Berkshire Hathaway's corporate structure is also unique and is a major source of its competitive advantage. In comparison to a traditional Private Equity firm, the holding period is much greater, reiterating the value investing philosophy of identifying Business with favorable economics and great management and holding them indefinitely.
Post-acquisition management interaction is also an interesting comparison. Berkshire Hathaway rarely interacts with its subsidiary companies' management. This gives confidence to managers in their ability to run the business without major supervision. It has been, ironically, a significant factor contributing to Berkshire's success. Cost cutting again is never really an option for Berkshire instead it has had a history of funding major capital expenditure in the past. In 2012, total capital expenditure increased by 19%, which is relatively higher considering the economic uncertainty surrounding the US economy. An example of that have been BNSF (transportation) and MidAmerican's electric utility (Energy). Major capital expenditure has been focused on the above two companies since Berkshire believes that society would forever need massive investment in both the sectors. An excerpt from the 2012 annual shareholder letter sums up the point: "Charlie and I love investing large sums in worthwhile projects … We will keep our foot to the floor and will almost certainly set still another record for capital expenditures in 2013. Opportunities abound in America." This is a statement in the midst of massive uncertainty, reasserts the long-term perspective that Berkshire has with regards to its investments. An added advantage is the breadth of Berkshire's investments providing benefit in terms of the options for capital intensive expenditure.
The company's plan with regards to its cash spending also hints towards the sort of strategy that it follows. Mr. Buffett pointed out that giving out dividends is not really a great idea; instead, he would rather invest in capital intensive projects that would yield better rate of return for the shareholders cumulatively in the long run. The second preferred use of cash is acquisitions, but he pointed out that adding value to the holding company through acquisitions would be tougher now, given the size of Berkshire. Third is repurchasing of shares at a lower price. Dividends don't cut it in Berkshire's corporate strategy and rightly so, given its reinvestment philosophy based on long-term growth.

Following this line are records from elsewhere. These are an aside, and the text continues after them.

Calculated properties

| formula | space group | case | functional | remark | ionization energy [eV] | experiment |
|---|---|---|---|---|---|---|
| trigonal ScGe2SbS5 | P3m1 | two-dimensional crystal, 1 layer | optB88-vdW | doubtful | 6.5 | - |
| orthorhombic AlIn2P2Sb(010) surface | Imm2 | 4.3 Å film | DFT (PBE) | - | 4.5 | - |
| rhombohedral TiPbBr6 | R3 | two-dimensional crystal, 2 layers | DFT (PBEsol) | doubtful | 6.9 | - |
| hexagonal CdS(10-10) surface | - | 18.2 Å film | PBE+D3 | - | 6.0 | CdS (P63mc): ionisation energy = 7.21 eV |
| BP | R-3m | (11-20) surface, 8.1 Å film | r2SCAN+D3(BJ)-ATM | - | 5.5 | - |
| AlP | - | two-dimensional crystal | DFT (PBEsol) | - | 5.4 | - |
| ZB InP(110) surface | - | 4.2 Å film | HSE06@PBE | - | 5.8 | ionisation energy = 5.69 eV ((110) face, photothreshold) |
| Si2CGe | Pmn21 | (100) surface, 3.4 Å film | WC | - | 4.9 | - |
| Ga2AlP3 | P3m1 | (11-20) surface, 7.7 Å film | MS2 | - | 5.8 | - |
| ordered Hf0.5Zr0.5PI0.75Cl0.25 | - | two-dimensional crystal | r2SCAN meta-GGA | doubtful | 5.7 | - |
| rhombohedral InGaAsBi(11-20) surface | R3m | 13.2 Å film | r2SCAN+D4 | - | 4.6 | - |
| alpha-SnS | Pnma | (010) surface, 10.1 Å film | HSE06 hybrid DFT | - | 5.4 | SnS (Pnma): ionisation energy = 4.71 eV (single crystal, 300 K, XPS) |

Crystal & Symmetry & System & Method & Result \\
\hline
GaAl3P2Sb2(010) surface & Cm & 4.1-Å-thick slab & HSE06 & electron affinity 3.53 eV \\
CuSO3 & C2/m & - & rVV10 & computed widest gap near the Fermi level 2.341 eV; computed gap between filled and empty levels 0.310 eV \\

According to r²SCAN+rVV10, Ti single atom + V_S(top) + V_S(bottom), same column, in free-standing 1H-MoS₂ monolayer (at the energy maximum along the penetration reaction coordinate) has an energy required to deform the sheet of 3.91 eV. At the r²SCAN+rVV10 level, single Ta atom on freestanding pristine monolayer TiS₂ in the 1T phase (at the energy maximum along the penetration reaction coordinate) shows an energy required to deform the sheet of 5.21 eV. At the r²SCAN+rVV10 level, single Mg atom on freestanding pristine monolayer PtSe₂ in the 1T phase (at the energy maximum along the penetration reaction coordinate) shows an energy required to deform the sheet of 4.49 eV. At the r²SCAN+rVV10 level, isolated Mo atom on free-standing monolayer 1H-MoS₂ stretched biaxially by 2%, with two closest-spaced S vacancies on opposite faces (at the energy maximum along the penetration reaction coordinate) shows an energy required to deform the sheet of 2.86 eV. According to r²SCAN+rVV10, one W atom on free-standing monolayer h-BN with a single B vacancy, at 2% biaxial tension (at the transition state for passing through) has an energy required to deform the sheet of 0.94 eV. At the r²SCAN+rVV10 level, one Ta adatom on free-standing monolayer h-BN with a Stone-Wales defect (at the energy maximum along the penetration reaction coordinate) (remark: the atom heals the defect; the saddle is unconfirmed) shows an energy required to deform the sheet of 1.37 eV. At the r²SCAN+rVV10 level, one Hf atom on free-standing monolayer h-BN with a single N vacancy (at the transition state for passing through) (remark: the highest hop lies on one face, not in the crossing) shows an energy required to deform the sheet of 8.20 eV. According to r²SCAN+rVV10, one Mn atom on suspended single-layer h-BN with a 21.8° tilt GB made of 5-7 rings, B-B bonded (at the energy maximum along the penetration reaction coordinate) has an energy required to deform the sheet of 5.02 eV. According to r²SCAN+rVV10, one Ti atom on free-standing monolayer 1H-MoSe2 with O in place of one Se of the upper face (at the transition state for passing through) has an energy required to deform the sheet of 5.62 eV. According to r²SCAN+rVV10, lone Mg atom on a substrate-free pristine hexagonal bilayer SiO₂ membrane (at the energy maximum along the penetration reaction coordinate) has an energy required to deform the sheet of 0.17 eV. At the r²SCAN+rVV10 level, one Li atom on a free-standing octahedral (1T) TiS₂ monolayer missing one S atom from its upper face (at the energy maximum along the penetration reaction coordinate) shows an energy required to deform the sheet of 0.71 eV. According to r²SCAN+rVV10, single Co atom on freestanding GaSe monolayer with one Se vacancy in the top Se layer (at the energy maximum along the penetration reaction coordinate) has an energy required to deform the sheet of 0.70 eV. According to r²SCAN+rVV10, single Na atom on suspended monolayer h-BN with a B monovacancy, 2% biaxial tension applied (at the energy maximum along the penetration reaction coordinate) has an energy required to deform the sheet of 1.03 eV. According to r²SCAN+rVV10, an isolated Au atom on suspended defect-free single-layer 2H-MoS₂, strained 2% biaxially in tension (at the energy maximum along the penetration reaction coordinate) has an energy required to deform the sheet of 6.55 eV. According to r²SCAN+rVV10, one Ne atom on free-standing monolayer 1H-WS2 with two S vacancies, one in each face and as close as they can be (activated complex for permeation) (remark: bonds of the sheet break open; new bonds form within the sheet) has a host-sheet strain energy E_strain of 5.18 eV and a magnetic moment from the integrated net spin density of 0.00 Bohr magnetons. At the r²SCAN+rVV10 level, W single atom + V_Se(top) + V_Se(bottom), same column, in free-standing 1H-WSe₂ monolayer (at the energy maximum along the penetration reaction coordinate) shows an energy required to deform the sheet of 4.34 eV. According to r²SCAN+rVV10, In single atom on free-standing 1L h-BN with a four-atom vacancy cluster (one N plus three neighbours) whose 6 rim atoms are substituted by O (at the energy maximum along the penetration reaction coordinate) has an energy required to deform the sheet of 0.20 eV. At the r²SCAN+rVV10 level, an isolated W atom on suspended defect-free single-layer 2H-MoS₂, strained 6% biaxially in tension (at the energy maximum along the penetration reaction coordinate) shows an energy required to deform the sheet of 2.26 eV. According to r²SCAN+rVV10, one V atom on free-standing monolayer 1T-SnS2 with two S vacancies, one in each face and as close as they can be (at the transition state for passing through) has an energy required to deform the sheet of 2.10 eV. According to r²SCAN+rVV10, one Ni atom on a free-standing octahedral (1T) PtS₂ monolayer missing one S atom from its upper face (at the energy maximum along the penetration reaction coordinate) has an energy required to deform the sheet of 3.80 eV. At the r²SCAN+rVV10 level, single Au atom on suspended pristine single-layer h-BN, 6% biaxial tension applied (at the energy maximum along the penetration reaction coordinate) shows an energy required to deform the sheet of 7.87 eV. At the r²SCAN+rVV10 level, one Pt atom on free-standing monolayer h-BN with a divacancy (at the transition state for passing through) shows an energy required to deform the sheet of 1.47 eV. At the r²SCAN+rVV10 level, one In atom on free-standing graphene with a divacancy whose 4 rim atoms are replaced by N and O in turn (at the transition state for passing through) shows an energy required to deform the sheet of 3.70 eV. At the r²SCAN+rVV10 level, one Mo atom on free-standing monolayer 1H-WSe2 with two neighbouring empty Se columns (at the transition state for passing through) shows an energy required to deform the sheet of 2.77 eV.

Simulation summary

r2SCAN+rVV10 run on ZnAl2GeN4 (No. 121), (102) surface plane finished: E_vac − E_VBM = 5.37 eV
r2SCAN+U run on NdCu3Ga4O12 (No. 204) finished: bulk elastic modulus = 218 GPa
r²SCAN run on YbMg2Bi2 (P-3m1) finished: r2SCAN BTE mean free path Λ_50 at 50% thermal conductivity accumulation at room temperature = 21.2 nm, four-phonon contribution to the total scattering rate of heat-carrying phonons at room temperature (r2SCAN) = 25.1 %
r²SCAN run on CaNi5 (No. 191) finished: bulk elastic modulus = 139 GPa
r²SCAN run on ScTi4N4 (I4/m) finished: theoretical density = 4.94 g/cc, energy relative to the most stable decomposition products = 37 meV/atom, atomization energy per atom = 6.47 eV atom⁻¹, DOS at E_F = 0.32 per eV per atom
r²SCAN run on AlHf4N3 (No. 194) finished: calculated VBM–CBM gap = 0.00 eV
r²SCAN run on NaBaNb2O6 (P4/mmm) finished: RMS Fermi velocity v_F,rms = 6.10 10⁵ m/s, ħω_p,a = 3.69 eV, b-axis plasma energy ħω_p = 3.69 eV, intraband plasma frequency for c-axis polarisation = 3.80 eV
r²SCAN run on MoRu3 (P63/mmc), (0001) surface finished: work function Φ = 4.61 eV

{"formula": "Ti₄NbN₅", "sg": "C2/m", "case": "-1% biaxial strain in the (010) plane", "xc": "SevenNet-l3i5 (machine-learned potential)", "volume per atom [A^3/atom]": 9.8}
{"formula": "Sn₆S₅Se", "sg": "Amm2", "case": "at 1 GPa", "xc": "GGA-PBEsol", "volume per atom [A^3/atom]": 23.0}
{"formula": "PbMg₄SeTe₄", "sg": "R3m", "xc": "PET-MAD-S 1.6 (machine-learned potential)", "volume per atom [A^3/atom]": 34.4}
{"formula": "ZnAg₂Sn", "sg": "Fm-3m", "xc": "GGA-PBEsol", "volume per atom [A^3/atom]": 18.2}
{"formula": "Ti₅C₂N₃", "sg": "I4/mmm", "case": "-1% biaxial strain in the (110) plane", "xc": "GGA-PBEsol", "volume per atom [A^3/atom]": 9.4}
{"formula": "InAl2N3", "sg": "P3m1", "xc": "GGA-PBEsol", "volume per atom [A^3/atom]": 12.1}
{"formula": "VNb2TaO8", "sg": "P2/m", "case": "-2% uniaxial strain along [100]", "xc": "MACE-MPA-0 (machine-learned potential)", "volume per atom [A^3/atom]": 12.1}
{"formula": "Ti₂BiAlO₆", "sg": "P4/mmm", "case": "at 5 GPa", "xc": "r²SCAN", "volume per atom [A^3/atom]": 11.6}
{"formula": "B1 potassium fluoride", "xc": "LDA", "volume per atom [A^3/atom]": 17.3, "expt.": "volume = 19.11 Å³/atom (diffraction)"}
{"formula": "NiCu₂Al₃", "sg": "P4/mmm", "xc": "r²SCAN", "volume per atom [A^3/atom]": 12.5}
{"formula": "geikielite (MgTiO3)", "sg": "R-3", "case": "at 2.5 GPa", "xc": "MACE-MPA-0 (machine-learned potential)", "volume per atom [A^3/atom]": 10.5, "expt.": "MgTiO3 (R-3) at ambient pressure: volume = 10.26 Å³/atom (diffraction)"}
{"formula": "GaAl3As4", "sg": "Cc", "xc": "r²SCAN", "volume per atom [A^3/atom]": 22.9}
{"formula": "alpha-PbO2-type titanium dioxide", "case": "-1% biaxial strain in the (100) plane", "xc": "rigid-ion Morse (force field)", "volume per atom [A^3/atom]": 10.3, "expt.": "unstrained TiO2 (P42/mnm): volume = 10.40 Å³/atom (diffraction)"}
{"formula": "Ru₃Ag", "sg": "Immm", "xc": "GGA-PBE", "volume per atom [A^3/atom]": 15.2}
{"formula": "wurtzite mercury telluride", "xc": "LDA", "volume per atom [A^3/atom]": 33.6, "expt.": "HgTe (F-43m): volume = 34.01 Å³/atom (diffraction)"}
{"formula": "vacancy-ordered double perovskite rubidium hexachlorostannate", "xc": "GGA-PBEsol", "volume per atom [A^3/atom]": 28.6, "expt.": "volume = 28.94 Å³/atom (diffraction)"}
{"formula": "Ge3Sn3N8", "sg": "P-6", "xc": "GGA-PBE", "volume per atom [A^3/atom]": 14.7}
{"formula": "PdAuSn8", "sg": "C222", "case": "+1.5% biaxial strain in the (001) plane", "xc": "MACE-MPA-0 (machine-learned potential)", "volume per atom [A^3/atom]": 25.8}
{"formula": "alpha-CsPbI3", "sg": "Pm-3m", "xc": "PET-MAD-S 1.6 (machine-learned potential)", "volume per atom [A^3/atom]": 51.1, "expt.": "CsPbI3 (Pnma): volume = 47.46 Å³/atom (295 K, diffraction)"}
{"formula": "anti-CdI2-type dititanium oxide", "xc": "GGA-PBE", "volume per atom [A^3/atom]": 12.3}
{"formula": "calcite-type gallium borate", "xc": "RPBE", "volume per atom [A^3/atom]": 9.2, "expt.": "volume = 8.53 Å³/atom (100 K, diffraction)"}
{"formula": "BAl₃Sb₄", "sg": "Pmm2", "case": "at 1.5 GPa", "xc": "GGA-PBEsol", "volume per atom [A^3/atom]": 24.3}
{"formula": "α-cristobalite silica", "case": "at 6 GPa", "xc": "non-SCC DFTB (tight binding)", "volume per atom [A^3/atom]": 10.3, "expt.": "SiO2 (P41212) at ambient pressure: volume = 14.27 Å³/atom (296 K, diffraction)"}
{"formula": "BaHfNi4Al6", "sg": "P6/mmm", "case": "-2.4% biaxial strain in the (0001) plane", "xc": "SevenNet-0 (machine-learned potential)", "volume per atom [A^3/atom]": 15.8}
{"formula": "antiperovskite Sr₃SnO", "sg": "Pm-3m", "xc": "r²SCAN", "volume per atom [A^3/atom]": 27.3}
{"formula": "Pb₂HfTiO₆", "sg": "P4/mmm", "xc": "GGA-PBEsol", "volume per atom [A^3/atom]": 13.0}
{"formula": "PbCd₂I₆", "sg": "R3m", "xc": "PBE+D3(BJ)", "volume per atom [A^3/atom]": 37.3}
{"formula": "Co₂PtNiSi₄", "sg": "Pm", "xc": "SevenNet-l3i5 (machine-learned potential)", "volume per atom [A^3/atom]": 12.8}
{"formula": "TaMoS₄", "sg": "Cm", "case": "+0.75% biaxial strain in the (100) plane", "xc": "PBE+D3(BJ)", "volume per atom [A^3/atom]": 18.0}
{"formula": "SbNbCl₈", "sg": "Cmmm", "xc": "optB88-vdW", "volume per atom [A^3/atom]": 27.1}
{"formula": "ZnBi₂TiO₆", "sg": "P4mm", "xc": "GGA-PBE", "volume per atom [A^3/atom]": 14.0}
{"formula": "Mg₂Bi", "sg": "Fm-3m", "xc": "r²SCAN", "volume per atom [A^3/atom]": 29.5}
Calculated properties

According to RPBE on r²SCAN geometries, the (111) extrinsic stacking fault in ruthenium [Fm-3m, no. 225] (remark: not checked against measurements) has a fault energy of -378 mJ/m².
According to r²SCAN with HSE06 band edges + a polaron self-interaction correction, a K atom occupying a Hf lattice site (K<sub>Hf</sub>) in baddeleyite-type hafnium oxide (remark: the host's gap may be too narrow; the carriers probably lie mostly on the host's atoms) has a transition level above valence band (-2/-3) of 1.88 eV and a transition level below conduction band (-2/-3) of 3.81 eV.
At the DLPNO-CCSD(T)/CBS//B3LYP-D4 plus ωB97M-V/SMD solvation level, the hydrolysis of the Si–C bond of Si(CH<sub>3</sub>)<sub>2</sub>(OH)-CH<sub>3</sub> (a low-k organosilicate cluster model) in aqueous solution (3 further explicit waters, in pure water, dissociative path) (remark: this method missed its lab check; the change with temperature is unreliable) shows a log10 of the Eyring rate per bond in s⁻¹ (80 °C, in pure water) of -20.8 and a log10 of the Eyring rate per bond in s⁻¹ (160 °C, in pure water) of -16.2.
According to CCSD(T) with measured sublimation enthalpies, MoCl<sub>5</sub>(g) + 5/2 HCOOH(g) → Mo(s) + 5/2 CO<sub>2</sub>(g) + 5 HCl(g) has a reaction enthalpy at 298 K of -1.34 eV.
According to LAK on r²SCAN geometries, a Zn atom (bonded to 4 O; 2.55 Å from the defect) at interstitial H (charge +1; as a hydroxyl; nearest metals Zn at 2.4 Å, Zn at 2.6 Å, In at 2.7 Å, In at 2.9 Å and Zn at 3.0 Å) in amorphous multicomponent oxide with In, Ga and Zn cations in a mole ratio of 5:1:6 (remark: such values missed their lab check; a learned potential made the glass) has a quadrupole coupling C_Q of ⁶⁷Zn of -24.7 MHz.
According to rev-vdW-DF2, a 3-layer stack of MoSi2N4 in AbBcBbA CaAbAaC AbBcBbA stacking (site order: bottom to top, uppercase = anion) (remark: not checked against measurements) has a spacing between the facing atomic planes of layers 1 and 2 (from the bottom) of 2.995 Å and a spacing between the facing atomic planes of layers 2 and 3 (from the bottom) of 2.995 Å.
At the optB88-vdW//rev-vdW-DF2 level, N<sub>2</sub>H<sub>4</sub> on β-Mo<sub>2</sub>N(001) with both Mo and N atoms in the terminating layer (remark: the same calculation in rev-vdW-DF2 missed its lab check) shows an adsorption energy (negative if bound) of -1.79 eV and a formation energy (against NH3(g) and H2(g)) of 0.09 eV.
According to HISS + transition-state theory with r²SCAN prefactors, an O vacancy in amorphous In-Ga-Zn oxide (In:Ga:Zn = 3:1:2) (168-atom sample no. 4) (remark: a learned potential made the glass; not checked against measurements; corrected for the glass's own relaxation) has a log10 of the defect's diffusivity in cm²/s (at 100 °C, Fermi level at the conduction band minimum, with trapping at charge 0) of -27.8, a log10 of the defect's diffusivity in cm²/s (at 200 °C, Fermi level at the conduction band minimum, with trapping at charge 0) of -22.1, a log10 of the defect's diffusivity in cm²/s (at 300 °C, Fermi level at the conduction band minimum, with trapping at charge 0) of -18.3 and a log10 of the defect's diffusivity in cm²/s (at 400 °C, Fermi level at the conduction band minimum, with trapping at charge 0) of -15.7.
At the rev-vdW-DF2 level, H<sub>2</sub>O<sub>2</sub> adsorbed on a bare TiSi<sub>2</sub> (C54) (001) slab (coverage 0.64 per nm², reacted: split into OH (on Ti) and OH (on Si and Ti), 1 O-O bond opened) (remark: not checked against measurements; the thin slab distorts; the surface is metastable, as it has a lower form; other products may be lower) shows a reactive adsorption energy from the gas (negative if exothermic) of -6.27 eV.
At the DD-PBE0 level, nitrogen substituting for oxygen in amorphous gallium zinc oxide with Ga:Zn = 2:1 (O site, d(Ga–O) = 1.84, 1.86, 1.89 Å in the defect-free cell) (remark: a learned potential made the glass; not checked against measurements, and a related check on crystals missed; one site in one model) shows a transition level below conduction band (+1/-1) of 1.81 eV and a transition level above valence band (+1/-1) of 2.36 eV.
According to r²SCAN+rVV10 on rescaled rev-vdW-DF2 geometries, substitutional N at the Ni site 1.4 Å below the Al-terminated NiAl(100) surface (relaxed N position: off-site) (remark: the same calculation in rev-vdW-DF2 missed its lab check on pure metals; the clean slab may be magnetic) has a substitution energy (N taken from gaseous NH3 minus 3/2 H2, Ni returned to ferromagnetic solid Ni) of -0.30 eV.
According to r²SCAN-D4/SMD//B3LYP-D4, the aqueous reaction between the F⁻ anion and Si(OH)<sub>3</sub>-CH<sub>2</sub>SiH<sub>3</sub> (a cluster analogue of SiC or SiCO) that breaks the Si–C linkage (explicit solvation by 3 further H2O, 1 mol dm⁻³ etchant, by an associative mechanism) (remark: this method missed its lab check; the change with temperature is unreliable) has a log10 of the Eyring rate per bond in s⁻¹ (80 °C, 1 mol/L of etchant) of -7.4.
At the DFT (r2SCAN) level, Ti on In's site with added H near the interface of amorphous HfO2 on amorphous In2O3 (3.0 Å into the amorphous In2O3 from interface 1) (remark: one site in one model; not checked against measurements) shows a passivation reaction energy (negative if exothermic) exchanging atoms with H2 molecules (Fermi level at mid-gap of amorphous In2O3) of -2.05 eV.
According to hybrid DFT (HSE06), Cl occupying the oxygen site in a-InGaZnO<sub>4</sub> (mean value over the sites) (remark: a learned potential made the glass; not checked against measurements) has a reaction energy of filling the O vacancy (negative if favourable) (from ½Cl2, charge 0 when empty and +1 when filled, Fermi level at the conduction band minimum) of -1.71 eV and a reaction energy of filling the O vacancy (negative if favourable) (from ½Cl2, charge +2 when empty and +1 when filled, Fermi level at the conduction band minimum) of -1.81 eV.
According to r²SCAN with HSE06 band edges, P on O's site in rhombohedral YOF [R-3m] (with the pure elements as reservoirs) (remark: not checked against measurements) has a formation energy with Fermi level in mid gap of 8.89 eV and a most stable charge with Fermi level in mid gap of 1 e.
According to r²SCAN+rVV10, the reaction SiH3Cl(g) → SiH3* + Cl* (dissociative adsorption; SiH3 goes to the C atom and Cl to the Si atom) at an atom of a step's edge and the lower terrace's nearest (bare C and bare Si) on otherwise H-covered 4H-SiC(0001) with bilayer steps (2.62 nm² cell) (remark: not checked against measurements) has an adsorption energy before reaction (negative if bound) of -0.29 eV and a reaction energy (from the separated reactants to the product) of -2.98 eV.
At the ωB97M(2)//PBE0-D3(BJ) level, the gas-phase reaction [MoH5]2 → 2 MoH5 (remark: not checked against measurements; far from the other functionals) shows a dissociation enthalpy at 298 K of 371.4 kJ/mol.
According to PBE0-D3(BJ), the gas-phase reaction Ba(iPr-amd)2 + H2O → Ba(OH)(iPr-amd) + HiPr-amd (iPr-amd: N,N'-diisopropylacetamidinato) has a magnitude of the transition state's imaginary frequency of 789 cm-1, a O-H distance in the transition state (breaking bond) of 1.205 Å, a Ba-N distance in the transition state (breaking bond) of 3.006 Å, a N-H distance in the transition state (forming bond) of 1.291 Å and a Ba-O distance in the transition state (forming bond) of 2.565 Å.
According to r²SCAN-D4//ωB97X-D3(BJ), the gas-phase dissociative ionization e⁻ + SiI → Si⁺ + I + 2 e⁻ (remark: not checked against measurements) has a thermochemical threshold energy at 0 K of 11.43 eV.
According to hybrid DFT (HSE06), oxygen vacancy (V_O) in amorphous indium zinc oxide with In:Zn = 2:1 (N = 168 atoms, sample 6, E<sub>F</sub> − E<sub>CBM</sub> = 0, with respect to ½O<sub>2</sub>) (remark: a learned potential made the glass; not checked against measurements) has a lowest formation energy plus long-range migration barrier (charge +2) of 2.49 eV.
At the r²SCAN with HSE06 band edges level, interstitial Cr in zinc-blende AlP [F-43m] (remark: a lower state may be missing; a charge may not be stable; such peaks were too low in GaN) shows an emission peak if radiative (electron capture at charge +2) of 1.83 eV.
According to rev-vdW-DF2, atomic Co adsorbed on Co/Si-terminated CoSi(100) precovered with 9.4 SiCl per nm² (cell cross-section 1.17 nm^2) has a shortest bond from adsorbate Co to surface Si of 2.21 Å and a shortest bond from adsorbate Co to surface Co of 2.60 Å.
According to r²SCAN with HSE06 band edges, a Ge atom occupying an Al lattice site (Ge<sub>Al</sub>) in aluminum arsenide (dopant-favourable growth limit, (Δμ_Ge, Δμ_Al) = (-0.05, -1.18) eV with respect to the elements) (remark: not checked against measurements) has a formation energy with Fermi level at valence band top (charge +1) of -0.71 eV, a formation energy with Fermi level at valence band top (charge -1) of 3.26 eV and a formation energy with Fermi level in mid gap of 0.33 eV.
At the r²SCAN+rVV10 level, atomic chlorine adsorbed on the Ge(100)-(2×1) surface with one OH and one H per dimer, all OH groups on the same side of the dimer row (adsorbate density 0.78 nm^-2) (remark: a self-trapped state could be lower; the gap nearly closes, so it's sensitive to the cell and method) shows a deformation energy of the surface of 0.32 eV, an interaction energy of the deformed adsorbate and surface of -2.39 eV, a nonlocal dispersion term of the adsorption energy of -0.16 eV, a zero-point energy change on adsorption of 0.02 eV and a highest harmonic wavenumber of the adsorbate of 143 cm-1.
According to LAK + Boltzmann transport with a constant mean free path, Li3Pb [Fm-3m] (r2SCAN structure) (remark: not checked against measurements) has a transverse orbital magnetoresistance Δρ/ρ (averaged over three axes, with field times mean free path at 100 T nm) of 0.63 %, a transverse orbital magnetoresistance Δρ/ρ (averaged over three axes, with field times mean free path at 1000 T nm) of 23 %, a longitudinal orbital magnetoresistance Δρ/ρ (averaged over three axes, with field times mean free path at 100 T nm) of 0.55 % and a longitudinal orbital magnetoresistance Δρ/ρ (averaged over three axes, with field times mean free path at 1000 T nm) of 18 %.
At the r²SCAN+rVV10 level, an O atom (in CO; bonded to C) of reacted COS (split into CO (on Ir) and S (on Ir)) on bare Ir(111) (coverage 0.98 per nm²) (remark: other products may be lower) shows a bond length O-C of 1.15 Å and a height above the adsorbate-free surface's top heavy atom of 3.2 Å.
According to optB88-vdW//rev-vdW-DF2, the decomposition of adsorbed Al(CH<sub>3</sub>CH(CH<sub>3</sub>)O)(CH<sub>3</sub>) to adsorbed Al(CH<sub>3</sub>) and CH<sub>3</sub>CH(CH<sub>3</sub>)O fragments on the Al-terminated (110) surface of γ-TiAl (remark: this method puts whole depositions too far uphill) has a reaction energy (each species adsorbed separately) of 0.21 eV.
At the hybrid DFT (HSE06) level, a Si dangling-bond site (backing atoms Si, Si, O) with incorporated fluorine in the vicinity of the interface of SiO<sub>2</sub> with (001)-oriented Si (at a depth of 1.3 Å in the Si from interface 1) (remark: one site in one model; the site was built around H, so may be tight; a lower structure may be missing; not checked against measurements) shows a passivation reaction energy (negative if exothermic) exchanging atoms with F2 molecules (Fermi level at mid-gap of Si) of -5.42 eV and a passivation reaction energy (negative if exothermic) from HF, releasing 1/2 H2 (Fermi level at mid-gap of Si) of -2.51 eV.
At the r²SCAN+rVV10 level, B-doped wurtzite Al<sub>0.67</sub>Sc<sub>0.33</sub>N with B on 8.33% of cation sites ((0001) film, biaxial strain ε = -2%, one quasi-random cation arrangement in an Al<sub>28</sub>Sc<sub>16</sub>B<sub>4</sub>N<sub>48</sub> cell) shows a mean Born effective charge of Al (perpendicular to c) of 2.63 e, a mean Born effective charge of Al (along c) of 2.73 e, a mean Born effective charge of Sc (perpendicular to c) of 3.14 e, a mean Born effective charge of Sc (along c) of 3.30 e, a mean Born effective charge of B (perpendicular to c) of 2.40 e and a mean Born effective charge of B (along c) of 2.43 e.
According to ωB97X-D3(BJ), gaseous Ir(CO)⁺ (triplet, cation of: carbonyliridium) has a Hirshfeld charge on the Ir atom of 0.76 e, a Hirshfeld charge on the carbonyl ligand of 0.24 e, a Hirshfeld spin population on the Ir atom of 1.96 and a Hirshfeld spin population on the carbonyl ligand of 0.04.
According to ωB97M-V//r²SCAN+rVV10, the reaction [C2H3O2]* + HfCl4 → Cl* + [C2H3O2]HfCl3 at a full inhibitor layer of acetic acid (bound by AcOH + OH* → C2H3O2* + H2O; 3.4 per nm²) on a-SiO<sub>2</sub> slab with 4.1 surface OH per nm² (simulation cell cross-section 1.45 nm²) (remark: not checked against measurements; an unconfirmed saddle; one patch of a glass that a learned potential made; the slab has a lower form) has a transition-state energy (relative to the separated reactants) of -0.28 eV and an activation barrier (from the adsorbed state) of 1.16 eV.
According to r²SCAN+rVV10, one Pb atom on free-standing monolayer 1H-MoS2 with a vacancy of one Mo and three of its S neighbours (cut from the upper face) (where it lands from above, in a periodic sheet of 77 atoms) has a highest filled level relative to the vacuum (on the atom's side) of -5.22 eV and a lowest empty level relative to the vacuum (on the atom's side) of -4.82 eV.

Going forward, Mr. Buffett will be gone soon but that does not imply that the company is in jeopardy. Although no explicit mention of the next man in charge has been made. The annual shareholder letter from 2012 pointed towards Todd Combs who is young and has proven his worth in Berkshire by betting successfully in the last few years. Mr. Buffett has increased assets under his management showing increased confidence.
The strategy for Berkshire is more of a philosophy embedded firmly in value investing. The speculation of Berkshire fading after the demise of Mr. Buffett is not warranted since the investment behavior underlies a philosophy that would remain intact for years if not decades to come.